Note: You will need to install the ThreadJob PowerShell module for this example, as noted in the comments at the top of the script.
Example
# This script leverages the FBI REST API described at:
# https://api.fbi.gov/docs#!/Wanted/get_wanted
# This script also relies on the ThreadJob module (for downloading files in parallel) being installed from the official PSGallery repository:
# Install-Module -Name ThreadJob -Scope AllUsers;
$SaveLocation = "D:\Data\Temp\Forum\fbi\";
# Do not set PageSize too high as this also relates to how many concurrent downloads will be kicked off.
$PageSize = 20;
$Page = 1;
$UriBase = "https://api.fbi.gov/@wanted";
$Category = "default";
while (0 -ne ($Response = Invoke-RestMethod -Method Get -URI "$UriBase`?poster_classification=$Category&pageSize=$PageSize&page=$Page" -ContentType "application/json" -UseBasicParsing -ErrorAction:Stop).total)
{
$Downloads = @();
$Job = 0;
try
{
foreach ($Url in ($Response.Items.Files | Where-Object { ($_.Name -eq "English") -and ($_.url.EndsWith(".pdf")) }).url)
{
$FileName = "$SaveLocation$(($Parts = $Url.Split("/"))[-3])_$($Parts[-2]).pdf";
$Downloads += Start-ThreadJob -Name "fbi$($Job.ToString('X3'))" -ScriptBlock {
Invoke-WebRequest -Uri $using:Url -OutFile $using:FileName -ErrorAction:Stop;
};
$Job++;
}
Wait-Job -Job $Downloads | Out-Null;
Receive-Job -Job $Downloads -ErrorAction:Continue | Out-Null;
Remove-Job -Job $Downloads -ErrorAction:SilentlyContinue -Force;
$Downloads.Dispose();
}
catch
{
throw;
}
finally
{
$Page++;
}
}
Edited: To remove the two-page limit I'd been using for testing (as there's nearly 1,000 records in the default category.)
Cheers,
Lain
- LainRobertsonSep 08, 2023Silver Contributor
The command for installing the ThreadJob module (which is a first-party Microsoft module) can be seen on line five of the script.
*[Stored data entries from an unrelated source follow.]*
DFT results

r2SCAN-L gives Mg₄Nb₂Pd₃Au₃ (space group I4/mmm, No. 139) a formation energy of -0.43 eV atom⁻¹.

| formula | space group | case | method | remark | result |
|---|---|---|---|---|---|
| monoclinic HfO2 | P21/c | H_i-F_i pair, net spin 1 μB at charge +1 and 0 μB at charge 0 | HSE06 hybrid DFT | from an extrapolated curve; such values missed their lab check | Franck–Condon energy E_FC in final charge state +1, from the ground-state geometry of initial charge state 0 1.38 eV; Huang–Rhys factor on the q = +1 potential energy surface, starting from the q = 0 structure 42 |
| wurtzite GaN | - | V_Ga-Mn_Ga pair, net spin 2 μB at charge -1 and 3 μB at charge -2 | DD-r²SCAN | the spin is unsure; may be a broken-symmetry spin state; such values missed their lab check | Franck–Condon energy E_FC in final charge state -1, from the ground-state geometry of initial charge state -2 0.60 eV; Huang–Rhys factor on the q = -1 potential energy surface, starting from the q = -2 structure 14; effective vibrational energy ħΩ of the charge -1 state along the -1/-2 configuration coordinate 37 meV; Franck–Condon energy E_FC in final charge state -2, from the ground-state geometry of initial charge state -1 0.66 eV; Huang–Rhys factor on the q = -2 potential energy surface, starting from the q = -1 structure 15; effective vibrational energy ħΩ of the charge -2 state along the -1/-2 configuration coordinate 40 meV |
| indium gallium zinc oxide InGaZnO4 | P2/m | S_O center, with its cations ordered, on the O site with 3 In + 1 Zn neighbours at a mean 2.12 Å, net spin 0 μB at charge +4 and 1 μB at charge +3 | HISS | it has rearranged away from the named sites; one charge is never the lowest (negative U); an unsure charge correction; from an extrapolated curve; such values missed their lab check | Franck–Condon energy E_FC in final charge state +3, from the ground-state geometry of initial charge state +4 2.26 eV; Huang–Rhys factor on the q = +3 potential energy surface, starting from the q = +4 structure 95 |
| 4H-SiC | P63mc | Cl on C's site next to a vacancy of C, on the hexagonal site of C and the hexagonal site of C, net spin 1 μB at charge +2 and 0 μB at charge +1, in a metastable form at charge +2 | DD-r²SCAN | such values missed their lab check | Franck–Condon energy E_FC in final charge state +2, from the ground-state geometry of initial charge state +1 0.52 eV; Huang–Rhys factor on the q = +2 potential energy surface, starting from the q = +1 structure 11; effective vibrational energy ħΩ of the charge +2 state along the +2/+1 configuration coordinate 41 meV; Franck–Condon energy E_FC in final charge state +1, from the ground-state geometry of initial charge state +2 0.56 eV; Huang–Rhys factor on the q = +1 potential energy surface, starting from the q = +2 structure 11; effective vibrational energy ħΩ of the charge +1 state along the +2/+1 configuration coordinate 45 meV |
| wurtzite ZnO | - | N_i center, net spin 0 μB at charge +3 and 1 μB at charge +2 | DD-r²SCAN | the same atoms are lower as another defect; one charge is never the lowest (negative U); such values missed their lab check | Franck–Condon energy E_FC in final charge state +3, from the ground-state geometry of initial charge state +2 1.51 eV; Huang–Rhys factor on the q = +3 potential energy surface, starting from the q = +2 structure 57; effective vibrational energy ħΩ of the charge +3 state along the +3/+2 configuration coordinate 24 meV; Franck–Condon energy E_FC in final charge state +2, from the ground-state geometry of initial charge state +3 1.62 eV; Huang–Rhys factor on the q = +2 potential energy surface, starting from the q = +3 structure 62; effective vibrational energy ħΩ of the charge +2 state along the +3/+2 configuration coordinate 24 meV |
| β-Si3N4 | P63/m | Sn on Si's site, net spin 1 μB at charge -1 and 0 μB at charge -2 | HSE06 hybrid DFT | one charge is never the lowest (negative U); it has rearranged away from the named sites; such values missed their lab check | Franck–Condon energy E_FC in final charge state -1, from the ground-state geometry of initial charge state -2 1.26 eV; Franck–Condon energy E_FC in final charge state -2, from the ground-state geometry of initial charge state -1 2.73 eV |
| wurtzite AlN | P63mc | Zn_Al center, net spin 1 μB at charge 0 and 0 μB at charge -1 | HSE06 hybrid DFT | such values missed their lab check | Franck–Condon energy E_FC in final charge state 0, from the ground-state geometry of initial charge state -1 0.57 eV; Huang–Rhys factor on the q = 0 potential energy surface, starting from the q = -1 structure 12; effective vibrational energy ħΩ of the charge 0 state along the 0/-1 configuration coordinate 36 meV; Franck–Condon energy E_FC in final charge state -1, from the ground-state geometry of initial charge state 0 0.74 eV; Huang–Rhys factor on the q = -1 potential energy surface, starting from the q = 0 structure 14; effective vibrational energy ħΩ of the charge -1 state along the 0/-1 configuration coordinate 45 meV |
| c-Si | - | Cu_i-C_Si pair, net spin 0 μB at charge +1 and 1 μB at charge 0 | HISS | one charge is never the lowest (negative U); the pair isn't bound at some charges; such values missed their lab check | Franck–Condon energy E_FC in final charge state +1, from the ground-state geometry of initial charge state 0 0.03 eV; Huang–Rhys factor on the q = +1 potential energy surface, starting from the q = 0 structure 0.86; effective vibrational energy ħΩ of the charge +1 state along the +1/0 configuration coordinate 35 meV; Franck–Condon energy E_FC in final charge state 0, from the ground-state geometry of initial charge state +1 0.03 eV; Huang–Rhys factor on the q = 0 potential energy surface, starting from the q = +1 structure 0.78; effective vibrational energy ħΩ of the charge 0 state along the +1/0 configuration coordinate 32 meV |
| hafnium zirconium oxide HfZrO4 | Pc | Ga_Hf center, net spin 2 μB at charge +1 and 1 μB at charge 0, in a metastable form at charge 0 | DD-r²SCAN | the same atoms are lower as another defect; from an extrapolated curve; such values missed their lab check | Franck–Condon energy E_FC in final charge state +1, from the ground-state geometry of initial charge state 0 1.28 eV; Huang–Rhys factor on the q = +1 potential energy surface, starting from the q = 0 structure 40 |
| α-Al2O3 | R-3c | Br on O's site, net spin 1 μB at charge 0 and 0 μB at charge -1 | HSE06 hybrid DFT | one charge is never the lowest (negative U); from an extrapolated curve; such values missed their lab check | Franck–Condon energy E_FC in final charge state -1, from the ground-state geometry of initial charge state 0 1.59 eV; Huang–Rhys factor on the q = -1 potential energy surface, starting from the q = 0 structure 23 |
| monoclinic ZrO2 | - | Ru_Zr center, net spin 1 μB at charge -3 and 0 μB at charge -4, in a metastable form at charge -4 | HISS | one charge is never the lowest (negative U); it has rearranged away from the named sites; such values missed their lab check | Franck–Condon energy E_FC in final charge state -3, from the ground-state geometry of initial charge state -4 0.99 eV; Huang–Rhys factor on the q = -3 potential energy surface, starting from the q = -4 structure 33; effective vibrational energy ħΩ of the charge -3 state along the -3/-4 configuration coordinate 24 meV; Franck–Condon energy E_FC in final charge state -4, from the ground-state geometry of initial charge state -3 0.96 eV; Huang–Rhys factor on the q = -4 potential energy surface, starting from the q = -3 structure 29; effective vibrational energy ħΩ of the charge -4 state along the -3/-4 configuration coordinate 26 meV |
| alpha-Ge | - | Os_Ge center, net spin 0 μB at charge 0 and 1 μB at charge -1 | r2SCAN meta-GGA | one charge would lose its carrier to a band; depends on the cell's size; such values missed their lab check | Franck–Condon energy E_FC in final charge state 0, from the ground-state geometry of initial charge state -1 0.01 eV; Huang–Rhys factor on the q = 0 potential energy surface, starting from the q = -1 structure 0.53; effective vibrational energy ħΩ of the charge 0 state along the 0/-1 configuration coordinate 20 meV; Franck–Condon energy E_FC in final charge state -1, from the ground-state geometry of initial charge state 0 0.01 eV; Huang–Rhys factor on the q = -1 potential energy surface, starting from the q = 0 structure 0.49; effective vibrational energy ħΩ of the charge -1 state along the 0/-1 configuration coordinate 19 meV |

I cannot help with Selenium at all as I do not work with it.
Cheers,
Lain
- YeuHarngSep 10, 2023Brass Contributorso for above u write the code can download all the file from the FBI link? because my job is want download all the pdf file from the link
- LainRobertsonSep 11, 2023Silver Contributor
The script downloads the English PDF (some people have PDFs attached in more than one language, such as Spanish) for each person in the FBI's "wanted" list.
Cheers,
Lain
- YeuHarngSep 08, 2023Brass ContributorHi, cna i ask how to import the Selenium, because i have many issue on Selenium module.